Thursday, January 22, 2009

The Superior Weapon

My collaborator sent me a link to a video I found interesting. In my mind, it's staged -- these days, who can tell for sure? -- but the moral of the story is valid either way. You can watch it for yourself, here. It runs on a little long, but there's a nice payoff.

For those of you who don't want to bother, here's the gist: A couple of rednecks in a pick-up truck get behind a guy and his girl in a BMW convertible. They have a camera going, and do a running commentary on assholes who own BMW's. (That's redundant, right? "Asshole in a BMW?")

Um. Anyway, obviously bored and with nothing to do, the dimwits follow the guy, tailgating him, and the guy speeds up and tries to get away. The chase goes on, they pull up at a stop, words are exchanged, the anglo-saxonisms get bandied about. The BMW driver takes off. Gets out of the city onto a country road, one that the truck guys know is a dead-end.

They get to the cul-de-sac, and the truck guys are pissed. They stop. Get out. The driver has a baseball bat in the back of the truck under a tarp. He collects it, and it looks as if the BMW or the driver or both are in for a pounding ...

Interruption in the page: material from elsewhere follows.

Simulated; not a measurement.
{"formula": "Nb6Mo", "space_group": "C2/m", "property": "optical response and colour of a metal", "method": {"name": "r²SCAN", "program": "dft", "known_error": "In our tests on 21 metals, its reflectance near 633 nm missed the measured one by 4 percentage points in the median, but by 19 to 28 in copper, TiN and AuAl₂, and in an earlier test by 38 in VN."}, "notes": ["The spectrum is that of independent particles, without local fields or spin–orbit coupling. The free electrons' damping isn't calculated, but taken as 0.1 eV. The transitions between bands are smeared by 0.1 eV, and their lifetimes, which would smooth peaks and dips, are left out.", "A reflectance is a flat surface's at normal incidence, and the colour is that of its mirror reflection in daylight. They and ε are means over polarisations. The film is free-standing and has that mean ε, and the sunlight is AM1.5G. The sphere is far smaller than the wavelength, and a value for a range is a mean over photon energy.", "The lowest plasmon is taken as the first energy at which ε₁ rises through zero with an ε₂ under 2, or under 5 if that zero is sharp. The strongest peak of energy loss can lie far higher. Over 8 eV ε₁ often grazes zero, so the plasmon can be many eV wide, and another zero could have counted. Its energy hasn't been tested against measurement."], "values": {"unscreened_plasma_energy_of_free_electrons_eV": 7.09, "least_unscreened_plasma_energy_over_polarisations_eV": 6.43, "polarisation_of_plasmon_and_onset": "in the direction in which the crystal conducts best", "lowest_plasmon_eV": 10.81, "interband_onset_eV": null, "reflectance_percent": {"450 nm": 59, "550 nm": 57, "633 nm": 59, "650 nm": 60}, "permittivity_at_633_nm": {"ε1": -3.7, "ε2": 24}, "interband_ε2": {"0.5 eV": 93, "0.75 eV": 35, "1 eV": 19, "1.25 eV": 17, "1.5 eV": 19, "2 eV": 23, "3 eV": 19, "5 eV": 21}, "plasmonic_quality_−ε1/ε2_at_633_nm": 0.15, "colour_CIELAB": {"L*": 81, "a*": 2, "b*": -1, "C*": 2}, "sunlight_absorbed_by_an_opaque_piece_percent": 31, "daylight_through_a_10_nm_film_percent": 19, "width_of_hyperbolic_range_eV": 0.0, "absorption_of_a_small_sphere_in_water_um2_per_um3": {"400 to 700 nm": 12, "700 to 1350 nm": 4.4}, "mean_interband_ε2_from_800_to_2500_nm": 30}, "structure": {"cell": {"a": 10.388, "b": 3.268, "c": 7.349, "beta": 98.36}, "sites": [["Nb", "4i", 0.1441, 0, 0.4315], ["Nb", "4i", 0.2927, 0, 0.8609], ["Nb", "4i", 0.4302, 0, 0.2796], ["Mo", "2a", 0, 0, 0]], "relaxed_in": "r²SCAN", "starting_structure": "a guess, made by putting other elements into another crystal's structure, and relaxing or resizing it with learned potentials"}, "ground_state": {"method": "r²SCAN", "program": "dft", "energy_above_hull_meV_per_atom": 5, "magnetic_order": "none"}, "notes_on_the_results": {"notes": ["The free electrons' plasma energy is 7.09 eV (7.9 along b, 6.8 at 21° from c and 6.4 at 29° from a). The plasmon is given for light polarised in the direction in which the crystal conducts best. That polarisation's ε₁ first rises through zero at 4.29 eV, but with an ε₂ of 17 that is too damped to count as a plasmon. The lowest zero that is sharp, or has little loss, is the plasmon at 10.81 eV.", "Up to 8 eV, the mean ε₂ of the transitions between bands has local peaks of 24 at 2.6 eV and 25 at 4.8 eV. For light polarised in the direction in which the crystal conducts best, the ε₂ of the transitions between bands is already over 1 at 0.3 eV, the lowest energy that is looked at, so no onset is given. A clear window, in which it stays under 1 just above the plasmon, is looked for only where the plasmon lies under 5 eV.", "Between 0.5 and 5 eV, a small sphere of it in water absorbs with its most prominent peak at 4.12 eV, where its cross-section for each volume is 25 μm² per μm³ and ε is −0.66 + 17i for the polarisation that absorbs most. The sphere's plasmon needs ε₁ near −3.5 and a small ε₂.", "From 3.78 eV to 4.28 eV, ε₁ is negative for one polarisation and positive for another. But to count as hyperbolic it has to be larger in size than ε₂ in both, and no such range is 0.05 eV wide. Within that stretch it comes nearest at 4.08 eV, where ε is −0.78 + 17i along b and 0.79 + 17i at 23° from c."]}, "run_times": {"this_property": ["r²SCAN single point with independent-particle optics (7 atoms, 480 k-points, 72 empty bands): 24 min on 4 vCPUs (AMD EPYC)."]}}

Then the BWM guy comes up with a handgun. He gets his girl to collect the camera and the truck keys, says he'll leave the keys at the end of the road, but that he is keeping the camera.
The video concludes with a greeting to the two yahoos about enjoying his new camera ...

As I said, it's surely staged -- too many little things don't quite ring true. Supposedly they are Texans, but they say "eh?" at the end of every other sentence. And it's a bit too pat. It's the kind of thing you'd like to believe, but like a lot of urban legends, it clunks hollow.

But the moral is clear: When you don't know who you might be dealing with, a stupid move might be fatal ...

1 comment:

steve-vh said...

I have an old friend who used to do these sorts of things to jerks in his younger days all the time.

Poke a hole in their oil filter and get them to follow him at speed down country roads, put limburger on their intake manifold,ect. Oh, yeah and he ALWAYS carried anyway.
He had another buddy who carried mercury filled driving gloves. There's cunning rednecks too.

"They're out there" as they say in the horror movies.